Three months later, and Russia is facing the opposite problem. The ruble has risen rapidly — perhaps by too much — and threatens to become a burden for the country’s exporters and budget.

Last week, the Central Bank of Russia slashed interest rates down to 11% — they stood at 20% in late February — as it tried to tame the rampant ruble.

Some analysts and economists are skeptical of this narrative. Timothy Ash, a strategist at BlueBay, has said the idea that the ruble has become too strong is “all part of Kremlin PR”, and that the currency is being “stage-managed.”

Whether or not that’s the case, Russia is rapidly loosening many of the strict policies it put in place to boost the ruble at the start of the war.

Insider this week spoke to Iskander Lutsko, chief investment strategist at broker ITI Capital in Moscow, to get a take from inside the country.

Strong ruble threatens government spending

Lutsko said the ruble had become too strong for the Russian government, in particular because it posed a threat to the budget.
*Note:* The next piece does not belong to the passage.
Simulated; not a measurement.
{"formula": "LaB6", "space_group": "Pm-3m", "property": "relaxed structure and ground state", "method": {"name": "r²SCAN+rVV10", "program": "dft", "in_general": "The crystal is relaxed with density functional theory in a plane-wave PAW code, using r²SCAN+rVV10, with spin. That is r²SCAN, a meta-GGA functional, with the nonlocal rVV10 term for dispersion forces. DFT starts from a learned potential's guess (PET-MAD or PET-OMat) where that lies near the starting structure, and from the starting structure too where the guess goes far. A few collinear magnetic orders are tried wherever a moment survives, and the relaxation keeps the starting symmetry unless such an order lowers it. All this is at 0 K, for perfectly ordered crystals, without zero-point energy, spin–orbit coupling or a Hubbard U."}, "structure": {"cell": {"a": 4.147}, "sites": [["La", "1a", 0, 0, 0], ["B", "6f", 0.1999, 0.5, 0.5]], "relaxed_in": "r²SCAN+rVV10", "starting_structure": "a measured one from the Crystallography Open Database", "before_relaxation": {"space_group": "Pm-3m", "cell": {"a": 4.157}, "sites": [["La", "1a", 0, 0, 0], ["B", "6f", 0.1985, 0.5, 0.5]]}}, "values": {"volume_Å3_per_atom": 10.19, "density_g_per_cm3": 4.74, "formation_energy_eV_per_atom": -0.634, "cohesive_energy_eV_per_atom": 6.64, "band_gap_eV": 0.0, "magnetic_order": "none"}, "measured": ["Measured at an unlisted temperature: a = 4.157 Å (source paper unknown; COD 2104747). The relaxed volume is 0.7% smaller. In the measured cell, the relaxed fractional coordinates put every atom within 0.01 Å of its measured place."], "notes_on_the_results": {"notes": ["Relaxed LaB₆: space group Pm-3m, 7 atoms in the primitive cell, 10.19 Å³ per atom, 4.74 g/cm³", "Neighbours: La has 24 B at 3.05 Å. B has 5 B (1 at 1.66 and 4 at 1.76 Å) and 4 La at 3.05 Å.", "Formation energy: −0.634 eV per atom, from double hcp La (space group P6_3/mmc) and α-rhombohedral B (space group R-3m).", "Magnetism: no moments survive from a start with parallel spins.", "Band gap (r²SCAN+rVV10): none, so it is a metal. The density of states at the Fermi level, averaged over about 0.1 eV, is 0.11 per eV per atom."]}, "run_times": {"this_calculation": ["r²SCAN+rVV10 single point, 4 runs (7 atoms): from 2 s (500 k-points, light settings) to 6 s (128 k-points, spin-polarised) on 4 vCPUs (AMD EPYC), summing to 14 s.", "r²SCAN+rVV10 relaxation (7 atoms, 500 k-points, 5 steps): 7 s on 4 vCPUs (AMD EPYC).", "r²SCAN+rVV10 single point with band energies (7 atoms, 686 k-points, bands at 118 k-points): 4 s on 4 vCPUs (AMD EPYC).", "Together these used 1.7 vCPU-minutes."]}}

That’s a worry for Moscow, which has ramped up its spending as it funds its operations against Ukraine and as the Russian economy slows under the weight of sanctions.
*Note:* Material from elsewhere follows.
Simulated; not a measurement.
{"formula": "Ag2BeGeO4", "space_group": "I-4", "property": "Pockels effect", "method": {"name": "r²SCAN perturbation theory for χ⁽²⁾, the Raman tensors, the Born charges and the vibrations at Γ, in a clamped cell at 0 K and at low optical frequency", "program": "The DFT code, with our own scripts for combining those by Veithen, Gonze and Ghosez's formula", "known_error": "In our tests on three crystals whose gaps in r²SCAN are under 1.5 eV, CdSe's r was 0.9 times the measured one, GaAs's 1.4 times, and CuCl's had the wrong sign."}, "notes": ["r is in Voigt's notation, with x, y and z along a, b and c. Symmetry gives the entries that aren't listed, and all change sign in the inverted crystal.", "Each largest value is over all polarisations of the light and directions of the field. The field's sense, which isn't given, is the one that makes r positive, and its parts' signs follow that.", "A field E changes the refractive index n by −n³rE/2.", "The remaining notes are on the crystal's structure and ground state.", "r²SCAN puts Cu's and Ag's filled d levels too high, so such a compound's gap is typically 0.8 to 1.5 eV too narrow, and can close."], "structure": {"cell": {"a": 4.955, "c": 7.67}, "sites": [["Ag", "2a", 0, 0, 0], ["Ag", "2c", 0, 0.5, 0.25], ["Be", "2b", 0, 0, 0.5], ["Ge", "2d", 0, 0.5, 0.75], ["O", "8g", 0.134, 0.2408, 0.6194]], "relaxed_in": "r²SCAN", "starting_structure": "a calculated one from the Alexandria database"}, "values": {"largest_r_pm_per_V": 5.28, "largest_n3r_pm_per_V": 48.5, "largest_n3r_over_the_permittivity_along_the_field_pm_per_V": 4.16, "of_the_largest_r": {"light_polarised": "at θ = 90° from z and φ = −34° from x", "field": "along c", "electrons_part_pm_per_V": 2.86, "ions_part_pm_per_V": 2.42, "clamped_permittivity_along_the_field": 12.2, "vibrations_that_give_most": [{"frequency_cm-1": 87, "part_pm_per_V": 1.93, "kinetic_energy": "45% on Ag, 28% on Ge and 24% on O"}]}, "of_the_largest_n3r_over_the_permittivity": {"light_polarised": "at θ = 63° from z and φ = −35° from x", "field": "at θ = 48° from z and φ = −38° from x", "refractive_index": 2.087, "r_pm_per_V": 4.9, "electrons_part_pm_per_V": 3.31, "ions_part_pm_per_V": 1.59, "clamped_permittivity_along_the_field": 10.7, "vibrations_that_give_most": [{"frequency_cm-1": 87, "part_pm_per_V": 1.02, "kinetic_energy": "45% on Ag, 28% on Ge and 24% on O"}]}, "r_pm_per_V": {"r63": 4.92, "r41": 3.33, "r13": -1.92, "r51": -1.06}, "electrons_parts_pm_per_V": {"r63": 2.81, "r41": 2.91, "r13": -0.66, "r51": -0.68}, "ions_parts_pm_per_V": {"r63": 2.11, "r41": 0.42, "r13": -1.26, "r51": -0.38}, "refractive_indices_for_light_polarised": {"across c": 2.094, "along c": 2.058}}, "ground_state": {"method": "r²SCAN", "program": "dft", "energy_above_hull_meV_per_atom": 19, "magnetic_order": "none"}, "notes_on_the_results": {"notes": ["The electrons' response keeps r²SCAN's own gap, which is about 1.1 eV on its k-mesh, though a mesh can miss the band edges. The cell is clamped, as above its acoustic resonances, so the part that a piezoelectric strain adds is left out.", "The product n³r is largest for about the same light and field as r."]}, "run_times": {"this_property": ["r²SCAN DFPT Raman tensors and χ⁽²⁾ with their ground state (8 atoms, 5×5×5 k-mesh, 8×8×8 k-mesh for the density and further k-points of its own for the field's response): 2.2 min on 16 vCPUs (AMD EPYC).", "r²SCAN DFPT Γ-point phonons, permittivity and Born charges with their ground state (8 atoms, 245 k-points, further k-points of its own for the field's response): 74 s on 4 vCPUs (AMD EPYC 9R45).", "Together these used 40 vCPU-minutes."]}}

Russia’s oil and gas exports now account for around 65% of tax revenue in the country, Lutsko estimated, as prices have surged and other industries have suffered due to sanctions.

“Our reliance and sensitivity to oil prices have significantly increased,” he said.

The issue is that energy sales are predominantly priced in foreign currencies, particularly dollars. These must be converted back into local currency for spending in Russia, and a high exchange rate means the government gets fewer rubles for its sales.

Almost all restrictions loosened

So what steps is the Kremlin taking? Lutsko says Moscow has reconsidered virtually all of its capital controls, except for limits on using dollars.

A key move has been a cut for exporters in the amount of foreign-currency earnings they must convert into rubles, from 80% down to 50%. The government has also hiked the amount Russians can transfer out of the country, to $50,000 from $10,000.

Lutsko said the ruble has been weakened by a rumor — which the central bank denies — that the government could resume an earlier policy for oil and gas revenues. The speculation is it might put some of these foreign-currency revenues directly into Russia’s sovereign wealth fund.

The ruble was up around 2% Tuesday to trade at roughly 63 to the dollar, but has weakened considerably from 55 earlier this month. It’s still far stronger than the 140 level hit just after the invasion.

Government still controls the currency

Lutsko said the Russian government and central bank are still the dominant forces controlling the ruble, with little in the way of foreign trading to speak of.

Moscow is able to control the currency thanks to the huge inflows of money it’s receiving from oil and gas sales, boosted by the jump in energy prices.

“The current account — balance of payments — has enjoyed maybe one of the best five months in its history because of the high oil price,” the strategist said.

Other analysts are making a similar point. Robin Brooks, chief economist at the Institute for International Finance, tweeted Sunday: “To really hurt Russia, you must hit its current account surplus, which only an energy embargo does.”